Zhigang Fang, the product manager of Kunyi Electronic expressed his ideas on how to solve corner cases in his interview with EqualOcean. Fang said that there are two sensor solutions for the corner cases. One is installing cameras just like Tesla does, and the other is multi-sensor fusion (MSF). In China, most OEMs and autonomous solutions providers believe MSF represents the future trend. The camera passively receives information and signals, and at nighttime or in a very dark scenario, the data quality will not be improved even if the camera’s sensitivity increases. Moreover, the fact that cameras can make predictions based on algorithms could not eliminate the risks brought by low-quality data. MSF is obviously a complementary solution.
How to Collect Data
Robotaxi companies such as Pony.ai, WeRide, and Baidu Apollo are using virtual simulation testing software and have their own fleet to collect data. By the end of 2021, the three domanial players in the Robotaxi sectors are Baidu, Pony.ai and WeRide, the fleet size is 400+, 200+, and 300+, and their test mileage in kilometers are 16 million, 8 million, and 7 million, correspondingly.

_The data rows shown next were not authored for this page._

According to ML-r²SCAN+rVV10, FrCuCl3 in Pbcn, orthorhombic has an electron effective mass of 10.2 mₑ.
At the ML model of a learned potential level, amorphous Si31.5Sr2.7O65.8 shows a mass density ρ_m of 2.38 g/cc.
According to ML-r2SCAN, IrSi3/a-Al2O3, interfacial oxygen 4.5 nm⁻² (remark: a learned potential made the glass; this method failed a lab check) has an effective work function of the metal on the dielectric of 4.23 eV.
According to ML-r2SCAN, Y4MgCu5 in Cm, monoclinic has a plasma frequency of 3.22 eV.
At the ML-r2SCAN level, Sn4Sb2IrPd4Rh in P2_1, monoclinic shows a predicted energy gap of 0.00 eV.
At the ML-r²SCAN+rVV10 level, CeZn3Sb6P5 in P4, tetragonal (for T = 300 K) shows an isotopically pure lattice thermal conductivity of 3.4 W/m·K.
At the ML-r2SCAN level, the (10-10) surface of DyAl3 in P6_3/mmc, hexagonal shows a surface energy of 1.24 J m-2.
According to ML-GW (G0W0 from r²SCAN), Ba2Sr15Cd7As2P14 in I4mm, tetragonal has a predicted energy gap of 1.52 eV.
According to ML-r²SCAN and r²SCAN+rVV10, CsBBr4 in Pnma, orthorhombic has an electronic dielectric constant of 2.86.
According to ML-r²SCAN+U, the (1 0 -1) surface of FeS in C2/m, monoclinic has a surface energy of 0.29 J m-2.
At the ML-r2SCAN level, Tb8Gd4Si9 in P2, monoclinic shows a G of 51 GPa.
According to an ML model of the study of adsorption in HSE06+D4 (starting from r²SCAN's structures), the (2-1-16) surface of Sc2InTe in R3 has a H adsorption energy (HSE06+D4) of -0.64 eV.
At the ML-r²SCANh level, SrCN2 in C2/m shows a low-frequency dielectric constant of 7.4.
At the ML-r2SCAN level, CaIn24Ga3CoCu in Pnma, orthorhombic shows a predicted energy gap of 0.00 eV.
According to ML-r²SCAN+D3, amorphous As21Ga19Se60 (remark: a learned potential made the glass) has a predicted band gap (tail states excluded) of 1.64 eV.
According to ML-r²SCAN+rVV10, MgPd(111) [Pm-3m] on top of ZnF2(100) [P4_2/mnm], coincidence cell 4 (remark: this method failed a lab check) has a work of separation (WoS) of 1.30 J m-2.
At the ML-r²SCAN+rVV10 level, Mn2VS3 in R3 (remark: without LO-TO splitting) shows a highest Γ-point phonon frequency of 333 cm-1.
According to ML-DD-RSH-CAM, calcium-site lithium in Ca3In2As4 in C2/c, monoclinic (remark: further charges may be stable) has an acceptor ionization energy (-/0) of 0.00 eV.
At the ML-r2SCAN level, the (10-10) surface of Sr2EuSi18 in P6_3mc, hexagonal shows a surface energy of 0.86 J m-2.
At the ML-r²SCAN+rVV10 level, the dilute limit of Co doping in Bi in R-3m, rhombohedral shows a solution energy E_sol (elemental solute reference) of 2.28 eV.
At the ML-rev-vdW-DF2 level, Sb2S in P2_1/m, monoclinic shows an enthalpy of formation of -0.09 eV atom⁻¹.
At the ML-r²SCAN+rVV10 level, the (1 1 1) surface of SnHKN2 in P1, triclinic shows a surface energy of 0.55 J m-2.
According to ML-r2SCAN, K2Mg(TiO3)2 in R-3, rhombohedral has a r2SCAN-BTE orientationally averaged lattice thermal conductivity at room temperature in the isotopically pure limit of 5.6 W/m·K.
According to ML-r²SCAN+rVV10, amorphous In16.9Ga11.7Sn7.3Na4.4O59.7 (remark: a learned potential made the glass) has a material density of 6.07 g/cc.
At the ML-r2SCAN level, the (1 1 1) surface of ZnGa2TiO6 in C2, monoclinic (from the bulk band edges) shows an IP of 7.18 eV.
At the ML-r2SCAN level, Mn2Ru(AsN)6 in P-31m, trigonal (for T = 300 K) shows an isotopically pure lattice thermal conductivity of 6.3 W/m·K.
At the ML-r²SCAN+rVV10 level, the (0 0 1) surface of Pb2PdI6 in P2_1/c, monoclinic (from the bulk band edges) shows an IP of 6.00 eV.
According to ML-r2SCAN, YNbAl11 in C2/m, monoclinic has a plasma frequency of 4.37 eV.
At the ML-r²SCAN+rVV10 level, amorphous La20.4B19.6O60 (remark: a learned potential made the glass) shows an elastic modulus (E) of 72 GPa.
According to ML-r²SCAN+rVV10, RbLaO2(10-14) [R-3m] on top of Ru(10-11) [P6_3/mmc], coincidence cell 3 (remark: this method failed a lab check) has a work of separation (WoS) of 1.48 J m-2.
At the ML-r²SCAN on a learned potential's paths level, O migration by the vacancy mechanism in ErNbO4 in P2/c (charge: -2, path: the easiest) shows an E_mig of 0.86 eV.
At the ML-r2SCAN level, the (0 1 2) surface of ZrHfP in P2_1/m, monoclinic shows a work function of 3.84 eV.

Besides collecting data by fleet, these companies are also using virtual simulation testing software to simulate corner cases that rarely happen in the real world. For example, in the real world, it is almost impossible that a wall should stand in the middle of the road obstructing vehicles, but there are chances of this happening. So, a corner case like that can be tested on the simulation software, lowering the costs and risks involved in the road test by the fleet.

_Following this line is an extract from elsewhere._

{"compound": "tetragonal Zr-Ni-Pd-Pt compound Zr6Ni3Pd8Pt6", "space_group": "I-4m2, no. 119", "method": "ML-r²SCAN", "imaginary dielectric function ε2(633 nm)": 26.4}
{"compound": "Zn2Mo3Pt", "space_group": "Cmmm", "method": "ML-r²SCAN", "imaginary dielectric function ε2(633 nm)": 33.3}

To date, the simulation software is getting more important in finding corner case solutions. The more efficient the data tested by simulation software, the more valuable the data is. It will not substitute fleet testing though. Corner cases are unpredictable, and it is impossible for engineers to figure out and cover all the scenarios without road tests in the real world. Also, the ultimate goal for Robotaxi companies is to achieve mass production of L4 vehicles, and the road test is still a compulsory requirement of vehicle manufacture. On the other hand, road tests in the real world will help promote the company’s brand.

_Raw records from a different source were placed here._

According to ML-HSE06 + spin-orbit coupling, an Al0.3125In0.6875As/Al0.5In0.5P heterostructure, strained to Si0.71875Ge0.28125 (001) (remark: this method failed a lab check) has a barrier height for electrons going from In0.6875Al0.3125As to In0.5Al0.5P of 0.20 eV.

According to ML-HSE06 + spin-orbit coupling, an InP0.375As0.625/In0.125Al0.4375Ga0.4375As heterostructure, strained to InP (001) (remark: this method failed a lab check) has a barrier height for electrons going from InAs0.625P0.375 to In0.125Al0.4375Ga0.4375As of 0.57 eV.

According to ML-HSE06 + spin-orbit coupling, a Si0.15625Ge0.75Sn0.09375/Ge0.0625Si0.9375 heterostructure, strained to Ge (110) (remark: this method failed a lab check) has a barrier height for electrons going from Si0.15625Ge0.75Sn0.09375 to Si0.9375Ge0.0625 of -0.36 eV.

According to ML-HSE06 + spin-orbit coupling, an Al0.25In0.75P/CdS heterostructure, strained to InP (001) (remark: this method failed a lab check) has a barrier height for electrons going from In0.75Al0.25P to CdS of -0.57 eV.

According to ML-HSE06 + spin-orbit coupling, In0.4375Ga0.5625As/In0.5625Al0.25Ga0.1875As on InP(001) (remark: this method failed a lab check) has a barrier height for electrons going from In0.4375Ga0.5625As to In0.5625Al0.25Ga0.1875As of 0.21 eV.

According to ML-HSE06 + spin-orbit coupling, a Ga0.8125In0.1875P/GaP0.0625As0.9375 heterostructure, strained to GaP (001) (remark: this method failed a lab check) has a barrier height for electrons going from In0.1875Ga0.8125P to GaAs0.9375P0.0625 of -0.01 eV.

According to ML-HSE06 + spin-orbit coupling, a Ga0.8125In0.1875Sb/Ga0.1875Al0.8125As heterostructure, strained to In0.875Al0.125P (001) (remark: this method failed a lab check) has a barrier height for electrons going from In0.1875Ga0.8125Sb to Al0.8125Ga0.1875As of -0.04 eV.

At the ML-HSE06 + spin-orbit coupling level, a GaSb0.75As0.25/Cd0.8125Mg0.1875S0.875Te0.125 heterostructure, strained to InP (110) (remark: this method failed a lab check) shows a barrier height for electrons going from GaAs0.25Sb0.75 to Cd0.8125Mg0.1875S0.875Te0.125 of -0.46 eV.

According to ML-HSE06 + spin-orbit coupling, an Al0.9375In0.0625As/Al0.875In0.125P heterostructure, strained to GaAs (001) (remark: this method failed a lab check) has a barrier height for electrons going from In0.0625Al0.9375As to In0.125Al0.875P of -0.34 eV.

At the ML-HSE06 + spin-orbit coupling level, an Al0.5Ga0.5As0.25Sb0.75/In0.75Ga0.25As0.75Sb0.25 heterostructure, strained to GaSb (001) (remark: this method failed a lab check) shows a barrier height for electrons going from Al0.5Ga0.5As0.25Sb0.75 to In0.75Ga0.25As0.75Sb0.25 of -1.03 eV.

According to ML-HSE06 + spin-orbit coupling, a Ge0.96875Si0.03125/Ge0.3125Si0.6875 heterostructure, strained to Ge (110) (remark: this method failed a lab check) has a barrier height for electrons going from Si0.03125Ge0.96875 to Si0.6875Ge0.3125 of -0.25 eV.

At the ML-HSE06 + spin-orbit coupling level, a CdSe0.5S0.5/Ga0.875In0.125Sb heterostructure, strained to InSb (001) (remark: this method failed a lab check) shows a barrier height for electrons going from CdS0.5Se0.5 to In0.125Ga0.875Sb of 0.22 eV.

According to ML-HSE06 + spin-orbit coupling, a GaSb0.875As0.125/In0.4375Al0.5625P0.625Sb0.375 heterostructure, strained to In0.8125Al0.1875P (001) (remark: this method failed a lab check) has a barrier height for electrons going from GaAs0.125Sb0.875 to In0.4375Al0.5625P0.625Sb0.375 of 0.00 eV.

At the ML-HSE06 + spin-orbit coupling level, a Ga0.8125In0.1875As/Al0.9375In0.0625P heterostructure, strained to GaP0.9375Sb0.0625 (001) (remark: this method failed a lab check) shows a barrier height for electrons going from In0.1875Ga0.8125As to In0.0625Al0.9375P of -0.23 eV.

At the ML-HSE06 + spin-orbit coupling level, a MgS/Al0.0625Ga0.9375As0.8125P0.1875 heterostructure, strained to GaAs (001) (remark: this method failed a lab check) shows a barrier height for electrons going from MgS to Al0.0625Ga0.9375As0.8125P0.1875 of -0.39 eV.

At the ML-HSE06 + spin-orbit coupling level, a Ga0.125In0.875As/AlSb heterostructure, strained to GaAs (001) (remark: this method failed a lab check) shows a barrier height for electrons going from In0.875Ga0.125As to AlSb of 0.58 eV.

How to make MSF work together as a whole in the utilization of the collected data
Decision-making process of a driverless car is based on road test. The car would autonomously find out the most similar corner case that is related to the current situation, and with the help of well-coordinated sensor fusion algorithms fed by sensory data, the “perception” of the car can be greatly improved. These algorithms take on the task of combining data from multiple sensors with unique pros and cons to determine the most accurate information about the objects. For example, if LiDAR contributed the most accurate data last time when facing a similar corner case, decision-making this time may take 80% of the collected data from LiDAR, 10% from radar, and 10% from the camera.
“To verify the data collected, Kunyi Electronics developed a verification tool to analyze data collected by both fleet and simulation software,” said Fang. “We cannot save all the data in the same file, it is too risky. So, we cut data into pieces, 5 minutes per piece. Then, we use the verification tool to analyze these pieces one by one, find out the biggest steering angle and fastest speed moments, and project LiDAR cloud point to the camera image for precision verification. This is how we test whether it is qualified data or not.”
Need to Upgrade
Currently, the way Kunyi Electronics verifies data represents a major method used in China’s autonomous driving market. It is accurate, but it takes a lot of time. For example, it cannot finish the analysis in seconds and has to spend the same amount of time as the recording process. The efficiency of the process still needs to be improved.
Conclusion
All in all, the autonomous driving sector is in a homogeneous competition state in China. Obviously, as the cost of sensors decreases, L4 vehicles will be cheaper. But ultimately auto companies able to conquer the last 20% of the corner cases will be the winner.